This specific project was inherited from another developer, who choose the Laravel as the framework. While he had coded the project, small datasets were used (so it was fast), but since inheriting the project, the dataset grew as we started working with real data.
Most of the code is running efficiently, however there is this one part (which I will explain below) that is simply too slow to be usable (regular timeouts after minutes of processing - sometimes it finish within the allowed 2 minutes, sometimes it does not).
The website is a booking website. Resorts will register and list their stands (in stand groups) on the website, allowing people to book the available stands.

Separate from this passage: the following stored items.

Relaxed structures from a DFT study of the etch step (*O)SiF3 + HF(g) + HF(g) → *OH + HF(g) + SiF4(g) (HF breaking the last Si-O back bond, with a second HF as the proton's relay; once the site has reacted with 1 HF) on amorphous SiO2 with 4.1 OH per nm²

They can include metastable forms and reference structures, such as a clean host or a free molecule. Learned potentials proposed many of the starting structures, and made any amorphous part.

A slab (F5H13O58Si29), relaxed in r2SCAN+rVV10 with the first 34 atoms held:
105
Lattice="12.0481 0 0 -0.1842 12.0409 0 0 0 27.5" pbc="T T F"
H 6.495 8.504 6
H 1.397 2.37 6.221
H 5.891 4.253 6.189
H 11.44 11.547 6.235
O 0.269 11.591 6.618
O 0.771 2.226 6.933
O 8.161 3.645 7.092
H 10.633 4.226 7.212
Si 6.606 3.958 7.436
Si 6.571 8.685 7.449
Si 0.771 0.764 7.654
O 7.192 10.182 7.743
H 2.94 4.14 7.884
Si 9.444 3.98 8.027
O 5.941 2.668 8.148
O 7.549 7.546 8.092
O 5.076 8.57 8.086
O 2.237 0.405 8.21
O 6.488 5.182 8.481
O 9.145 0.083 8.704
O 11.695 0.874 8.784
O 9.067 5.368 8.81
O 3.884 10.753 8.875
O 9.703 2.679 8.951
Si 7.654 6.183 8.968
Si 7.948 10.878 9
Si 3.326 0.06 9.347
Si 10.2 1.178 9.301
Si 4.285 9.267 9.312
O 8.806 9.659 9.647
O 2.968 8.441 9.835
O 6.863 11.426 10.101
O 5.329 9.28 10.562
O 2.308 11.819 10.685
Si 3.019 4.296 9.33
O 3.014 5.889 9.476
O 4.472 1.163 9.658
Si 5.36 2.512 9.657
O 4.39 3.747 9.991
O 1.813 3.573 10.137
O 7.295 6.463 10.506
Si 2.838 7.026 10.58
O 6.556 2.611 10.762
O 10.349 1.113 10.903
Si 9.166 9.465 11.227
O 1.384 6.789 11.269
O 11.745 3.298 11.546
O 10.639 10.013 11.525
O 4.112 7.046 11.596
Si 1.318 3.314 11.661
O 8.997 7.946 11.728
Si 7.094 11.503 11.714
O 9.061 3.215 11.762
Si 10.478 2.377 11.915
Si 4.981 8.393 11.927
O 7.99 0.87 12.049
Si 7.63 2.438 11.952
Si 7.666 7.044 11.963
Si 1.986 0.279 12.134
O 8.105 10.319 12.102
O 1.948 1.914 12.212
O 0.3 11.803 12.347
O 6.408 7.914 12.534
O 1.742 4.583 12.609
H 8.585 5.172 12.738
Si 1.179 6.114 12.74
O 5.841 11.425 12.738
Si 11.376 10.62 12.831
O 4.051 9.275 12.904
O 7.971 5.861 13.022
O 2.729 11.604 13.248
O 10.716 1.87 13.412
O 7.123 2.848 13.437
O 11.735 6.059 13.405
O 0.172 9.375 13.424
O 1.927 7.213 13.69
O 10.298 11.297 13.849
Si 3.373 10.297 13.97
Si 1.131 8.478 14.379
Si 5.926 11.436 14.397
Si 10.304 0.742 14.508
H 7.535 9.852 14.5
F 8.323 8.098 14.742
Si 7.396 1.987 14.798
O 6.211 0.913 14.95
O 8.792 1.198 14.921
O 2.287 9.493 14.874
O 7.212 10.644 14.937
O 4.538 10.827 14.942
Si 11.574 6.266 15.039
O 9.987 6.191 15.38
O 0.126 7.743 15.428
O 11.278 0.75 15.78
H 7.021 3.987 15.754
O 0.333 5.136 15.828
Si 8.668 6.97 15.785
F 7.454 5.973 15.889
O 7.338 3.109 16.004
H 11.941 4.418 16.305
H 11.299 1.53 16.351
H 8.22 3.274 17.145
F 11.118 3.126 17.16
F 8.805 7.663 17.177
H 10.213 3.269 17.49
F 8.846 3.461 17.887

A slab (F5H13O58Si29), relaxed in r2SCAN+rVV10 with the first 34 atoms held:
105
Lattice="12.0481 0 0 -0.1842 12.0409 0 0 0 27.5" pbc="T T F"
H 6.495 8.504 6
H 1.397 2.37 6.221
H 5.891 4.253 6.189
H 11.44 11.547 6.235
O 0.269 11.591 6.618
O 0.771 2.226 6.933
O 8.161 3.645 7.092
H 10.633 4.226 7.212
Si 6.606 3.958 7.436
Si 6.571 8.685 7.449
Si 0.771 0.764 7.654
O 7.192 10.182 7.743
H 2.94 4.14 7.884
Si 9.444 3.98 8.027
O 5.941 2.668 8.148
O 7.549 7.546 8.092
O 5.076 8.57 8.086
O 2.237 0.405 8.21
O 6.488 5.182 8.481
O 9.145 0.083 8.704
O 11.695 0.874 8.784
O 9.067 5.368 8.81
O 3.884 10.753 8.875
O 9.703 2.679 8.951
Si 7.654 6.183 8.968
Si 7.948 10.878 9
Si 3.326 0.06 9.347
Si 10.2 1.178 9.301
Si 4.285 9.267 9.312
O 8.806 9.659 9.647
O 2.968 8.441 9.835
O 6.863 11.426 10.101
O 5.329 9.28 10.562
O 2.308 11.819 10.685
Si 3.015 4.293 9.33
O 3.003 5.887 9.478
O 4.472 1.164 9.661
Si 5.359 2.515 9.657
O 4.387 3.749 9.989
O 1.81 3.562 10.132
O 7.296 6.462 10.506
Si 2.835 7.026 10.58
O 6.558 2.628 10.759
O 10.355 1.113 10.902
Si 9.16 9.466 11.231
O 1.385 6.788 11.28
O 11.743 3.304 11.549
O 10.639 9.993 11.541
O 4.108 7.048 11.596
Si 1.316 3.308 11.657
O 8.985 7.949 11.742
Si 7.092 11.512 11.715
O 9.067 3.216 11.777
Si 10.482 2.373 11.917
Si 4.974 8.396 11.926
O 7.99 0.881 12.028
Si 7.627 2.448 11.953
Si 7.652 7.046 11.965
Si 1.988 0.273 12.134
O 8.109 10.333 12.104
O 1.932 1.904 12.21
O 0.314 11.766 12.346
O 6.399 7.921 12.529
O 1.751 4.572 12.602
O 5.845 11.448 12.749
H 8.55 5.171 12.768
Si 1.209 6.103 12.75
Si 11.395 10.587 12.841
O 4.052 9.283 12.905
O 7.939 5.869 13.034
O 2.735 11.609 13.251
O 10.745 1.847 13.406
O 7.118 2.856 13.436
O 11.764 6.041 13.424
O 0.176 9.331 13.438
O 1.958 7.205 13.691
O 10.352 11.273 13.888
Si 3.381 10.306 13.973
Si 1.164 8.459 14.387
Si 5.917 11.474 14.411
Si 10.302 0.728 14.498
H 7.438 9.829 14.62
O 8.769 1.133 14.828
Si 7.411 1.988 14.79
F 7.97 8.088 14.822
O 2.299 9.495 14.88
O 4.537 10.841 14.948
O 6.191 0.954 14.963
Si 11.485 6.322 15.016
O 7.206 10.696 14.963
O 9.888 6.401 15.228
O 0.182 7.704 15.455
F 2.552 4.73 15.679
O 11.204 0.812 15.829
Si 8.54 6.997 15.797
H 1.635 4.759 15.885
O -0.02 5.097 15.935
O 7.571 3.058 16.026
H 7.087 3.891 15.985
F 7.456 5.877 15.991
H 11.372 4.439 16.216
H 11.015 1.551 16.416
H 9.033 3.267 16.464
F 9.98 3.354 16.675
F 8.75 7.676 17.187

A slab (F5H13O58Si29), relaxed in r2SCAN+rVV10 with the first 34 atoms held:
105
Lattice="12.0481 0 0 -0.1842 12.0409 0 0 0 27.5" pbc="T T F"
H 6.495 8.504 6
H 1.397 2.37 6.221
H 5.891 4.253 6.189
H 11.44 11.547 6.235
O 0.269 11.591 6.618
O 0.771 2.226 6.933
O 8.161 3.645 7.092
H 10.633 4.226 7.212
Si 6.606 3.958 7.436
Si 6.571 8.685 7.449
Si 0.771 0.764 7.654
O 7.192 10.182 7.743
H 2.94 4.14 7.884
Si 9.444 3.98 8.027
O 5.941 2.668 8.148
O 7.549 7.546 8.092
O 5.076 8.57 8.086
O 2.237 0.405 8.21
O 6.488 5.182 8.481
O 9.145 0.083 8.704
O 11.695 0.874 8.784
O 9.067 5.368 8.81
O 3.884 10.753 8.875
O 9.703 2.679 8.951
Si 7.654 6.183 8.968
Si 7.948 10.878 9
Si 3.326 0.06 9.347
Si 10.2 1.178 9.301
Si 4.285 9.267 9.312
O 8.806 9.659 9.647
O 2.968 8.441 9.835
O 6.863 11.426 10.101
O 5.329 9.28 10.562
O 2.308 11.819 10.685
Si 3.019 4.296 9.33
O 3.015 5.889 9.475
O 4.472 1.163 9.659
Si 5.36 2.512 9.657
O 4.39 3.747 9.992
O 1.812 3.574 10.137
O 7.296 6.464 10.506
Si 2.839 7.026 10.579
O 6.556 2.611 10.762
O 10.349 1.113 10.903
Si 9.167 9.466 11.226
O 1.384 6.788 11.268
O 11.745 3.297 11.545
O 10.639 10.014 11.525
O 4.113 7.045 11.596
Si 1.318 3.315 11.661
O 8.998 7.947 11.729
Si 7.094 11.503 11.714
O 9.061 3.215 11.762
Si 10.477 2.377 11.915
Si 4.981 8.393 11.927
Si 7.629 2.438 11.953
Si 7.666 7.045 11.964
Si 1.986 0.28 12.133
O 7.989 0.87 12.051
O 8.105 10.32 12.101
O 1.95 1.915 12.212
O 0.3 11.806 12.347
O 6.408 7.915 12.535
O 1.741 4.583 12.609
H 8.586 5.174 12.742
Si 1.178 6.114 12.739
O 5.84 11.422 12.737
Si 11.376 10.622 12.83
O 4.049 9.273 12.904
O 7.971 5.863 13.023
O 2.729 11.603 13.248
O 10.715 1.872 13.413
O 7.123 2.849 13.437
O 11.732 6.061 13.402
O 0.174 9.377 13.421
O 1.925 7.212 13.69
O 10.299 11.299 13.85
Si 3.373 10.296 13.969
Si 1.13 8.48 14.377
Si 5.926 11.434 14.396
Si 10.304 0.744 14.509
H 7.517 9.833 14.527
Si 7.395 1.987 14.798
F 8.319 8.091 14.762
O 6.211 0.911 14.947
O 8.793 1.202 14.925
O 2.287 9.492 14.874
O 7.215 10.648 14.936
O 4.539 10.824 14.941
Si 11.575 6.267 15.036
O 9.99 6.183 15.382
O 0.122 7.745 15.425
O 11.279 0.752 15.78
H 6.987 3.977 15.755
O 0.345 5.141 15.821
Si 8.671 6.957 15.797
F 7.457 5.962 15.899
O 7.332 3.109 16.004
H 11.958 4.417 16.296
H 11.3 1.532 16.351
H 8.233 3.328 17.117
F 11.136 3.136 17.152
F 8.814 7.642 17.193
H 10.232 3.311 17.466
F 8.865 3.562 17.842

A slab (F5H13O58Si29), relaxed in r2SCAN+rVV10 with the first 34 atoms held:
105
Lattice="12.0481 0 0 -0.1842 12.0409 0 0 0 27.5" pbc="T T F"
H 6.495 8.504 6
H 1.397 2.37 6.221
H 5.891 4.253 6.189
H 11.44 11.547 6.235
O 0.269 11.591 6.618
O 0.771 2.226 6.933
O 8.161 3.645 7.092
H 10.633 4.226 7.212
Si 6.606 3.958 7.436
Si 6.571 8.685 7.449
Si 0.771 0.764 7.654
O 7.192 10.182 7.743
H 2.94 4.14 7.884
Si 9.444 3.98 8.027
O 5.941 2.668 8.148
O 7.549 7.546 8.092
O 5.076 8.57 8.086
O 2.237 0.405 8.21
O 6.488 5.182 8.481
O 9.145 0.083 8.704
O 11.695 0.874 8.784
O 9.067 5.368 8.81
O 3.884 10.753 8.875
O 9.703 2.679 8.951
Si 7.654 6.183 8.968
Si 7.948 10.878 9
Si 3.326 0.06 9.347
Si 10.2 1.178 9.301
Si 4.285 9.267 9.312
O 8.806 9.659 9.647
O 2.968 8.441 9.835
O 6.863 11.426 10.101
O 5.329 9.28 10.562
O 2.308 11.819 10.685
Si 3.018 4.292 9.331
O 3.009 5.887 9.477
O 4.47 1.164 9.659
Si 5.365 2.512 9.661
O 4.387 3.745 9.991
O 1.809 3.582 10.147
O 7.29 6.467 10.502
Si 2.846 7.026 10.577
O 6.554 2.62 10.768
O 10.354 1.112 10.902
Si 9.164 9.464 11.227
O 1.39 6.795 11.274
O 10.643 9.998 11.526
O 11.734 3.299 11.552
O 4.114 7.044 11.597
Si 1.303 3.305 11.663
O 8.998 7.943 11.725
Si 7.095 11.506 11.717
O 9.057 3.21 11.785
Si 10.469 2.366 11.926
Si 4.987 8.392 11.926
O 7.991 0.873 12.029
Si 7.616 2.438 11.977
Si 7.668 7.039 11.961
Si 1.988 0.273 12.134
O 8.111 10.323 12.101
O 1.937 1.909 12.217
O 0.311 11.778 12.345
O 6.41 7.912 12.533
O 1.718 4.574 12.629
H 8.54 5.127 12.712
Si 1.176 6.111 12.73
O 5.848 11.422 12.747
Si 11.381 10.603 12.83
O 4.046 9.267 12.901
O 7.975 5.852 13.008
O 2.734 11.603 13.25
O 10.742 1.843 13.412
O 7.103 2.847 13.45
O 11.721 6.07 13.39
O 0.177 9.342 13.415
O 1.926 7.177 13.717
O 10.327 11.273 13.867
Si 3.39 10.3 13.967
Si 1.148 8.477 14.372
Si 5.935 11.454 14.412
Si 10.274 0.725 14.504
H 7.489 9.816 14.569
F 8.286 8.118 14.702
O 8.752 1.141 14.831
Si 7.388 2.013 14.843
O 2.3 9.485 14.87
O 4.545 10.822 14.944
O 6.194 0.926 14.959
Si 11.487 6.336 14.99
O 7.21 10.65 14.957
O 9.927 6.254 15.322
O 0.148 7.733 15.442
O 11.207 0.768 15.813
F 7.336 6.034 15.787
Si 8.578 6.985 15.768
O 0.093 5.095 15.861
H 7.177 3.957 15.974
O 7.431 3.036 16.08
H 1.013 5.153 16.133
H 11.088 1.528 16.394
H 11.307 3.99 16.491
F 10.713 3.328 16.881
F 8.715 7.725 17.132
H 9.422 4.276 17.468
F 8.951 5.047 17.722

A slab (H12O58Si28), relaxed in r2SCAN+rVV10 with the first 34 atoms held:
98
Lattice="12.0481 0 0 -0.1842 12.0409 0 0 0 27.5" pbc="T T F"
H 6.495 8.504 6
H 1.397 2.37 6.221
H 5.891 4.253 6.189
H 11.44 11.547 6.235
O 0.269 11.591 6.618
O 0.771 2.226 6.933
O 8.161 3.645 7.092
H 10.633 4.226 7.212
Si 6.606 3.958 7.436
Si 6.571 8.685 7.449
Si 0.771 0.764 7.654
O 7.192 10.182 7.743
H 2.94 4.14 7.884
Si 9.444 3.98 8.027
O 5.941 2.668 8.148
O 7.549 7.546 8.092
O 5.076 8.57 8.086
O 2.237 0.405 8.21
O 6.488 5.182 8.481
O 9.145 0.083 8.704
O 11.695 0.874 8.784
O 9.067 5.368 8.81
O 3.884 10.753 8.875
O 9.703 2.679 8.951
Si 7.654 6.183 8.968
Si 7.948 10.878 9
Si 3.326 0.06 9.347
Si 10.2 1.178 9.301
Si 4.285 9.267 9.312
O 8.806 9.659 9.647
O 2.968 8.441 9.835
O 6.863 11.426 10.101
O 5.329 9.28 10.562
O 2.308 11.819 10.685
Si 3.018 4.304 9.333
O 3.03 5.898 9.473
O 4.472 1.162 9.658
Si 5.36 2.512 9.661
O 4.386 3.745 9.99
O 1.808 3.608 10.157
O 7.289 6.447 10.509
Si 2.847 7.027 10.585
O 6.54 2.615 10.786
O 10.34 1.112 10.902
Si 9.177 9.468 11.222
O 1.398 6.786 11.274
O 11.723 3.297 11.531
O 10.657 9.996 11.512
O 4.122 7.05 11.6
Si 1.293 3.328 11.671
O 8.987 7.949 11.715
Si 7.099 11.502 11.709
O 9.042 3.217 11.777
Si 10.46 2.378 11.911
Si 4.977 8.404 11.932
O 7.995 0.867 12.033
Si 7.614 2.429 11.981
Si 7.652 7.059 11.95
Si 1.987 0.289 12.131
O 8.137 10.34 12.108
O 1.938 1.926 12.21
O 0.298 11.814 12.33
O 6.409 7.93 12.531
O 1.668 4.587 12.651
H 8.487 5.134 12.727
Si 1.143 6.136 12.749
O 5.857 11.405 12.737
Si 11.415 10.598 12.807
O 4.033 9.285 12.894
O 7.971 5.891 13.036
O 11.668 6.169 13.319
O 2.719 11.612 13.257
O 10.719 1.854 13.401
O 0.253 9.367 13.355
O 7.136 2.805 13.479
O 1.932 7.188 13.715
O 10.349 11.254 13.86
Si 3.373 10.304 13.975
H 8.985 6.746 14.341
Si 1.156 8.476 14.375
H 7.913 10.271 14.389
Si 5.943 11.376 14.399
Si 10.322 0.713 14.48
Si 7.427 1.933 14.848
Si 11.148 6.629 14.821
O 9.674 7.274 14.777
O 8.789 1.053 14.863
O 2.301 9.491 14.89
O 7.115 10.399 14.909
O 4.539 10.817 14.949
O 6.239 0.848 14.955
O 0.104 7.796 15.404
O 11.24 5.273 15.714
O 11.3 0.764 15.761
O 7.49 2.957 16.093
H 6.923 3.729 16.065
H 11.32 1.558 16.297
H 10.857 5.307 16.592

A slab (H12O58Si28), relaxed in r2SCAN+rVV10 with the first 34 atoms held:
98
Lattice="12.0481 0 0 -0.1842 12.0409 0 0 0 27.5" pbc="T T F"
H 6.495 8.504 6
H 1.397 2.37 6.221
H 5.891 4.253 6.189
H 11.44 11.547 6.235
O 0.269 11.591 6.618
O 0.771 2.226 6.933
O 8.161 3.645 7.092
H 10.633 4.226 7.212
Si 6.606 3.958 7.436
Si 6.571 8.685 7.449
Si 0.771 0.764 7.654
O 7.192 10.182 7.743
H 2.94 4.14 7.884
Si 9.444 3.98 8.027
O 5.941 2.668 8.148
O 7.549 7.546 8.092
O 5.076 8.57 8.086
O 2.237 0.405 8.21
O 6.488 5.182 8.481
O 9.145 0.083 8.704
O 11.695 0.874 8.784
O 9.067 5.368 8.81
O 3.884 10.753 8.875
O 9.703 2.679 8.951
Si 7.654 6.183 8.968
Si 7.948 10.878 9
Si 3.326 0.06 9.347
Si 10.2 1.178 9.301
Si 4.285 9.267 9.312
O 8.806 9.659 9.647
O 2.968 8.441 9.835
O 6.863 11.426 10.101
O 5.329 9.28 10.562
O 2.308 11.819 10.685
Si 3.018 4.303 9.332
O 3.028 5.897 9.474
O 4.472 1.162 9.658
Si 5.36 2.513 9.661
O 4.386 3.746 9.989
O 1.808 3.604 10.154
O 7.292 6.45 10.509
Si 2.846 7.027 10.585
O 6.54 2.615 10.785
O 10.34 1.114 10.902
Si 9.175 9.47 11.224
O 1.398 6.789 11.276
O 11.724 3.3 11.53
O 10.652 10.003 11.518
O 4.121 7.05 11.6
Si 1.295 3.326 11.669
O 8.988 7.953 11.722
Si 7.096 11.505 11.709
O 9.041 3.219 11.773
Si 10.459 2.381 11.908
Si 4.978 8.403 11.932
O 7.994 0.868 12.031
Si 7.613 2.43 11.98
Si 7.654 7.058 11.952
Si 1.987 0.288 12.131
O 8.132 10.341 12.109
O 1.937 1.924 12.209
O 0.298 11.814 12.332
O 6.409 7.927 12.533
O 1.676 4.585 12.646
H 8.486 5.126 12.706
Si 1.146 6.132 12.748
O 5.852 11.411 12.735
Si 11.412 10.601 12.814
O 4.035 9.284 12.895
O 7.976 5.883 13.029
O 11.672 6.155 13.321
O 2.719 11.61 13.256
O 10.716 1.859 13.398
O 0.245 9.366 13.362
O 7.134 2.809 13.477
O 1.929 7.186 13.716
O 10.351 11.26 13.871
Si 3.371 10.302 13.974
H 9.005 6.66 14.356
Si 1.151 8.474 14.377
H 7.899 10.267 14.371
Si 5.938 11.383 14.397
Si 10.32 0.722 14.483
Si 7.424 1.938 14.847
Si 11.177 6.59 14.838
O 9.68 7.177 14.826
O 8.785 1.058 14.861
O 2.299 9.488 14.889
O 7.114 10.411 14.906
O 4.535 10.819 14.949
O 6.233 0.855 14.952
O 0.103 7.791 15.408
O 11.35 5.236 15.725
O 11.297 0.796 15.764
O 7.487 2.962 16.091
H 6.934 3.744 16.057
H 11.343 1.622 16.249
H 11.106 5.294 16.651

The part that determines if a resort have available stands for the date range selected (and if so, how many are available), is the one that is extremely slow - and the worst part is that I have no idea how to make it go faster (taking 2 minutes just for a number is way too long).
As per Laravel convention, I am running it locally on a Homestead, and push it to both a staging and public server using Git (dev branch, and master branch respectively).
Now for how the code works (not my code, it was inherited):
- Find all resorts (with the keyword in the name, or all resorts; with their stand groups).
- Get the date range start and finish from the request.
- Loop through each of the resorts to check their availability:
3.1. Get all the stand group for this resort, and loop through each of them:
3.1.1. Now we get a collection of DateRate (the table in the database that contains an entry for each stand, for every day, and is also what is used to link the stand to a booking on a date - currently this table contains ~50k rows, and this is for a single resort with about 250 stands total, for a few months) with the stands where the stand is in the current stand group and the dates in the correct range, that have a booking associated, or which is locked (dates get locked when someone choose a stand to prevent someone else to book it while one is checking out). This collection serves as the invert of the data we want.
3.1.2. Using the stand_id of the above collection (made into an array), a new query is run on the DateRate table, which excludes the dates where it is associated with any of the bookings from 3.1.1.
3.1.3. Finally the number of stands (in this stand group) is counted (it is not counted in the query, since its data is further used to see if there is a special on these stands, but that check is quick).
The main slowdown happens in the 3.1. sub-items where it queries the same table twice, to get an inverted collection and then what we need.
The code in the slow section
$unavailable_stands_booked = DateRate::with('stand')
->select(['stand_id'])
->whereHas('stand', function($query) use ($stand_group_id) {
$query->where('stand_group_id', $stand_group_id);
})
->where('date', '>=', $check_in_date)
->where('date', '<', $check_out_date)
->where(function($q) {
$q->whereNotNull('booking_id')
->orWhereNotNull('import_id')
->orWhere('unavailable', 1)
->orwhere('locked_until', '>=', Carbon::now('GMT+2')->toDateTimeString());
})
->distinct()
->get();
$unavailable_stand_ids = [];
foreach ($unavailable_stands_booked as $key => $unavailable_stand) {
$unavailable_stand_ids[$unavailable_stand->stand_id] = $unavailable_stand->stand_id;
}
$stands_available = DateRate::with('stand')
->select(['stand_id'])
->whereHas('stand', function($query) use ($stand_group_id) {
$query->where('stand_group_id', $stand_group_id);
})
->where('date', '>=', $check_in_date)
->where('date', '<', $check_out_date)
->whereNotIn('stand_id', $unavailable_stand_ids)
->distinct()
->get();
//do specials check, and count the number available
My questions are:
- How do I make it go faster? Ideally I don’t want to change too much, but speed is very important.
- What type of caching will make this work even better? These checks are unique for each visitor, and when one creates a booking, the cached data is no longer good.
- How are these types of websites typically built?
The website is hosted in a dedicated environment, with all the resources it might need, but it is simply slow.